Repeat exactly, and only, the lines of the entries below from the one with "PdNiSi2 (space group" through the one with "WMoS2Se2 (space group", both ends included.

-- -- --

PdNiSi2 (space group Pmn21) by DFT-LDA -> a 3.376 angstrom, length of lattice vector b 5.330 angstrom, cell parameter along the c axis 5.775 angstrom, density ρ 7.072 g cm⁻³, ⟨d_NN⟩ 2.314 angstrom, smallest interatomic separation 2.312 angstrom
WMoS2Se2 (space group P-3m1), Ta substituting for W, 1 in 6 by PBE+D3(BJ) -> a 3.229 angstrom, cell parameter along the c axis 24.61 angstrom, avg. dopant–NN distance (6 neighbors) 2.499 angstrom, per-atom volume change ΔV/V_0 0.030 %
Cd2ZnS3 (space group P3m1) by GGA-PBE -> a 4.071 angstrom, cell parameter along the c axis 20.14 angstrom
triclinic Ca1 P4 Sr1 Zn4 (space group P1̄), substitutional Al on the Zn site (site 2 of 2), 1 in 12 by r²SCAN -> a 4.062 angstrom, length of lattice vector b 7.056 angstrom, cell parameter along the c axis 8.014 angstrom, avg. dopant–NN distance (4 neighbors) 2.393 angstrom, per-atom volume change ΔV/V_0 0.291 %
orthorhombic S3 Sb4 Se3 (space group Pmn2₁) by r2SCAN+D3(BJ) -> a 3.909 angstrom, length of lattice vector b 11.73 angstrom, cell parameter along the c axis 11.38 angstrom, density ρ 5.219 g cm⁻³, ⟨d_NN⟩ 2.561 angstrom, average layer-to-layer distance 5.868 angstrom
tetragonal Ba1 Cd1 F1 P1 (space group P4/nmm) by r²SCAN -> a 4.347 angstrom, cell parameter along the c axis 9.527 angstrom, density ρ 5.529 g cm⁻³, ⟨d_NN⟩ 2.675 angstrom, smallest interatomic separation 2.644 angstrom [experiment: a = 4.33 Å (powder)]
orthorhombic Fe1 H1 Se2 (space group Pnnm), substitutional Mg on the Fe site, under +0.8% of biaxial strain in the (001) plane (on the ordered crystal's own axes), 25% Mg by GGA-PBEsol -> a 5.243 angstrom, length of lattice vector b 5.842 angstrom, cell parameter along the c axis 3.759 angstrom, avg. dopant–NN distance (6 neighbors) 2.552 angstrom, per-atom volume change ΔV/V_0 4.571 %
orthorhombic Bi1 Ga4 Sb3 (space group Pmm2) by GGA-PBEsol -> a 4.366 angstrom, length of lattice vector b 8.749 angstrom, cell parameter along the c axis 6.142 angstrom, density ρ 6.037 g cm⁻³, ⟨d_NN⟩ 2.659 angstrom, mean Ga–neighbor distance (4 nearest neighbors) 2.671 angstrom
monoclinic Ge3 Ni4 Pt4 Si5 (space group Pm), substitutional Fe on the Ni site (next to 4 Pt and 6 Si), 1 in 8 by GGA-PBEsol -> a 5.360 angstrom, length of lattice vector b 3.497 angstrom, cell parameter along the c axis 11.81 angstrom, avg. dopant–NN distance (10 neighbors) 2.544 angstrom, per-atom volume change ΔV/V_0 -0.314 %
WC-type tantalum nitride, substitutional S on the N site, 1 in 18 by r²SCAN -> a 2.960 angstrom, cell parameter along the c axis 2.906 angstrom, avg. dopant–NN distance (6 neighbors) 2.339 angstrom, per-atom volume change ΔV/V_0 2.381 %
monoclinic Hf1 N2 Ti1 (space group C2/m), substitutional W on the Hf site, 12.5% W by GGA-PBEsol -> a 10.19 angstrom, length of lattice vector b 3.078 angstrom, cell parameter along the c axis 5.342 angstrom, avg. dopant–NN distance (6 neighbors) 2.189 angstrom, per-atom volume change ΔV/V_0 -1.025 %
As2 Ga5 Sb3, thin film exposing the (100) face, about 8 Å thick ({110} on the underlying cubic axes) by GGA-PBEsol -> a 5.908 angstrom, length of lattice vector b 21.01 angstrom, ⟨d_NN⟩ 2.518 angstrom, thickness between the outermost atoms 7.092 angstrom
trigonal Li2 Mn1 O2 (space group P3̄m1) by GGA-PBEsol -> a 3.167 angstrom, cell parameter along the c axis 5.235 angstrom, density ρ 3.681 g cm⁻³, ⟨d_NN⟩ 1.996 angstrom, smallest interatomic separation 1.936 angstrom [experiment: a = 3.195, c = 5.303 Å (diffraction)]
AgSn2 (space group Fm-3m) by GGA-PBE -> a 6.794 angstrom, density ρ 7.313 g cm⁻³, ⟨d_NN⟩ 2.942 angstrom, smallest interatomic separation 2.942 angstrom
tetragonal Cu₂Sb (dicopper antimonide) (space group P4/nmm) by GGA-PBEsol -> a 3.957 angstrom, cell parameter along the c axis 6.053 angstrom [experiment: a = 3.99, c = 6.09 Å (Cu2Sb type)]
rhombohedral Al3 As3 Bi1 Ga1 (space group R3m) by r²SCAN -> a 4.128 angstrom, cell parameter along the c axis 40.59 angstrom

-- -- --

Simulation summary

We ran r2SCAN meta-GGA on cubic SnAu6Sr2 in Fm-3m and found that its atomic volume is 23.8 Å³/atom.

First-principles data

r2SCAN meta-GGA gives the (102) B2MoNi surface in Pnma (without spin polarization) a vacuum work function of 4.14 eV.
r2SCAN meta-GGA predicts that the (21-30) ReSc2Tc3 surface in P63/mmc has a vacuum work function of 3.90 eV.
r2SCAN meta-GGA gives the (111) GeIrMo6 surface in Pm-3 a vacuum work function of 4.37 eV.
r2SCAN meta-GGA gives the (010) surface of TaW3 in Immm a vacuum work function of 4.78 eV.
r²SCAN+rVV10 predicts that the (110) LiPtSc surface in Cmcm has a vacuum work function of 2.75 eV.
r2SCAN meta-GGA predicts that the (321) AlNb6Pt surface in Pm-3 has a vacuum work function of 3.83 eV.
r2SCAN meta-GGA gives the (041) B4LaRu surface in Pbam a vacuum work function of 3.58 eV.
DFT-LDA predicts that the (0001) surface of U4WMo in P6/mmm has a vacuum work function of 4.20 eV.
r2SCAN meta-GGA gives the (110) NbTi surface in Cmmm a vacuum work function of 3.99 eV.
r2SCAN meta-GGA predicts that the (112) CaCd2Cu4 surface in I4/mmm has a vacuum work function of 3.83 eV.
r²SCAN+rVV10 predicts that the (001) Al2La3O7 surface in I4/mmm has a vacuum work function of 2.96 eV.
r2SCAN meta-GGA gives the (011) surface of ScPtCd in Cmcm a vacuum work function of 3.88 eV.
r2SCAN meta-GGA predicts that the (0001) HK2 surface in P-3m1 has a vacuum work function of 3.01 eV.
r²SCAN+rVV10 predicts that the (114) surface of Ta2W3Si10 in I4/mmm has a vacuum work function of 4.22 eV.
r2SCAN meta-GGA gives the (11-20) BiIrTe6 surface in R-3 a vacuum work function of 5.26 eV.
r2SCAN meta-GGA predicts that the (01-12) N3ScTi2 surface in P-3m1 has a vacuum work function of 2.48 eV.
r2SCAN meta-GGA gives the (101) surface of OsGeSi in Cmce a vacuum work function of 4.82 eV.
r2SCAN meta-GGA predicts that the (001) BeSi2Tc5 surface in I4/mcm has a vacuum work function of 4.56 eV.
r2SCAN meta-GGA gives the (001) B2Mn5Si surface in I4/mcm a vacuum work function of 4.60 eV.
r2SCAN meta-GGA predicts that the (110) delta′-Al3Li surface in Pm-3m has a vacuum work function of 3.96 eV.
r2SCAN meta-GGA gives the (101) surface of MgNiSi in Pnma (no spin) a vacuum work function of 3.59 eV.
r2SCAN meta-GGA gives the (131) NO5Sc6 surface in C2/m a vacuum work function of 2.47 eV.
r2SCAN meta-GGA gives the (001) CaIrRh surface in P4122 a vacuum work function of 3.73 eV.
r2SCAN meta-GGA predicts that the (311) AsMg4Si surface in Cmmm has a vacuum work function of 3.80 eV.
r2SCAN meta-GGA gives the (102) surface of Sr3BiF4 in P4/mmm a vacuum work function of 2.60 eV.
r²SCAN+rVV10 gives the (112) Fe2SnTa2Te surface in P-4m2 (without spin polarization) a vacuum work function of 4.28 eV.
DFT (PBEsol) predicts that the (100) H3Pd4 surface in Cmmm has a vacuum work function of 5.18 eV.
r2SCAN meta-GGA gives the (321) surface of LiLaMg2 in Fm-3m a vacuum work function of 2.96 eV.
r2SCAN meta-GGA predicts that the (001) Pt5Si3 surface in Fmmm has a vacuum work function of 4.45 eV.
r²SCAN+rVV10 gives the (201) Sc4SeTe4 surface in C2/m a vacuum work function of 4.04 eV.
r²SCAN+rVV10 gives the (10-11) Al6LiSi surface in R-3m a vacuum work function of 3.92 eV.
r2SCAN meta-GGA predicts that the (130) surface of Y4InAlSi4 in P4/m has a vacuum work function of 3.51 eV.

-- -- --

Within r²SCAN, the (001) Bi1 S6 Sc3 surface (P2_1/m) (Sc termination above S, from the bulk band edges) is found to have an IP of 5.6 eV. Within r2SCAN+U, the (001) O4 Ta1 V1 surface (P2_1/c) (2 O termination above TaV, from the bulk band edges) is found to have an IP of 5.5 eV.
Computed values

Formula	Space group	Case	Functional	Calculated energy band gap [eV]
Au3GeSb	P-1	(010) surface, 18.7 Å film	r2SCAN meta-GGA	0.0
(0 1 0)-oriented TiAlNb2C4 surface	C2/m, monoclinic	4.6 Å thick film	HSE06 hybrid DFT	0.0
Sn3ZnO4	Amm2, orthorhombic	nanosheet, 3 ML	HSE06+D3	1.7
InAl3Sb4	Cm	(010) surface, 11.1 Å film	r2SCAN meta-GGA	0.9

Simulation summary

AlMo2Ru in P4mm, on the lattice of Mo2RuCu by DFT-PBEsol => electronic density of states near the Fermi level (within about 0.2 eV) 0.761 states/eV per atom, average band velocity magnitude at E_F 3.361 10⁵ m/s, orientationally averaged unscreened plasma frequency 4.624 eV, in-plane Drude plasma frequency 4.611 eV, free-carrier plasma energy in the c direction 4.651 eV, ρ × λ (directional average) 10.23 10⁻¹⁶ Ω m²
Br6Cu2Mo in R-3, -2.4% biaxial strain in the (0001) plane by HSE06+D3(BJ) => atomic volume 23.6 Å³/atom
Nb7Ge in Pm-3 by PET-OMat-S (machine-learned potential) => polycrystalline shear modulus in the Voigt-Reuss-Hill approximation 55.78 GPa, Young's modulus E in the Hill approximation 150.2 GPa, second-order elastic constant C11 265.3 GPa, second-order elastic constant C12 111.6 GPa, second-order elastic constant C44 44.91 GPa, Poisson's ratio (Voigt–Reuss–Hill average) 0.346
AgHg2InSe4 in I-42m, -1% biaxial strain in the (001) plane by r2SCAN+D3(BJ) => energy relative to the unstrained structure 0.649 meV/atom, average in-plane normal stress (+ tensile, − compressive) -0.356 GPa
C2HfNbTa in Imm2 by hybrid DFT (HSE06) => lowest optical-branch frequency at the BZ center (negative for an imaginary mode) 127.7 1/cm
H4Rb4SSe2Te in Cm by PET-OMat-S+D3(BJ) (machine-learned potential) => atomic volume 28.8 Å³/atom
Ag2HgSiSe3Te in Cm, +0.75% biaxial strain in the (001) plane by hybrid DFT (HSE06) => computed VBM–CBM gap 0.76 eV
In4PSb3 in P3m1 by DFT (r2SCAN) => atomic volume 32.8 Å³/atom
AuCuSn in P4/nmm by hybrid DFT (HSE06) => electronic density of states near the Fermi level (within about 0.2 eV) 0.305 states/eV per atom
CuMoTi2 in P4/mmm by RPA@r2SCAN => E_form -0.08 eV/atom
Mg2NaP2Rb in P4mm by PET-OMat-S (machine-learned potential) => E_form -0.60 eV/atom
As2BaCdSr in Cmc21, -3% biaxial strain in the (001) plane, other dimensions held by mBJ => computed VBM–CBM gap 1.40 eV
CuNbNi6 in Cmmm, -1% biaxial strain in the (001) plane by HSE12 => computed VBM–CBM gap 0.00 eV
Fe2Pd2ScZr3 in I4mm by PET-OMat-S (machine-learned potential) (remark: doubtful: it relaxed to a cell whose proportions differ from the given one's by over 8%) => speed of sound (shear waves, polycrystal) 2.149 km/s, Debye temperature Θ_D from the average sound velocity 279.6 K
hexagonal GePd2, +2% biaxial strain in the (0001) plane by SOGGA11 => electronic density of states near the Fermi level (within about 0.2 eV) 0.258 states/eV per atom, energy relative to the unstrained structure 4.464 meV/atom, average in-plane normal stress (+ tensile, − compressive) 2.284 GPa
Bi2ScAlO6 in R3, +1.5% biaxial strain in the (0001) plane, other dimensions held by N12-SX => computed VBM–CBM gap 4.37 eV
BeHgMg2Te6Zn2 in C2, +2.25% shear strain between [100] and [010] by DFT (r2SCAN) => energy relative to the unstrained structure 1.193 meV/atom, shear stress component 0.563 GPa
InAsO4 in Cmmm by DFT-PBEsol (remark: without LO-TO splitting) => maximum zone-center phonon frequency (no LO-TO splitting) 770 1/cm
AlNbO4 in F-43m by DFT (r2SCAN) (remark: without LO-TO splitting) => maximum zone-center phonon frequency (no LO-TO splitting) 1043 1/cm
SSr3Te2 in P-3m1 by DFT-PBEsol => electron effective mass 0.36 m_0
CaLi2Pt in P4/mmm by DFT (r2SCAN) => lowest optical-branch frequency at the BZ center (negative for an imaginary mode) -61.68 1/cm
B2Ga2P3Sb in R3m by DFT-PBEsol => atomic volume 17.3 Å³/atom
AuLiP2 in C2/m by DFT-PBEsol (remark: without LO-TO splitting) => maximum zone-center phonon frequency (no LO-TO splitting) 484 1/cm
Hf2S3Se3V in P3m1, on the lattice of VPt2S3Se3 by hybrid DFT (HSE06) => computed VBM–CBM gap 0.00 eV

-- -- --

• Solution for this problem:
PdNiSi2 (space group Pmn21) by DFT-LDA -> a 3.376 angstrom, length of lattice vector b 5.330 angstrom, cell parameter along the c axis 5.775 angstrom, density ρ 7.072 g cm⁻³, ⟨d_NN⟩ 2.314 angstrom, smallest interatomic separation 2.312 angstrom
WMoS2Se2 (space group P-3m1), Ta substituting for W, 1 in 6 by PBE+D3(BJ) -> a 3.229 angstrom, cell parameter along the c axis 24.61 angstrom, avg. dopant–NN distance (6 neighbors) 2.499 angstrom, per-atom volume change ΔV/V_0 0.030 %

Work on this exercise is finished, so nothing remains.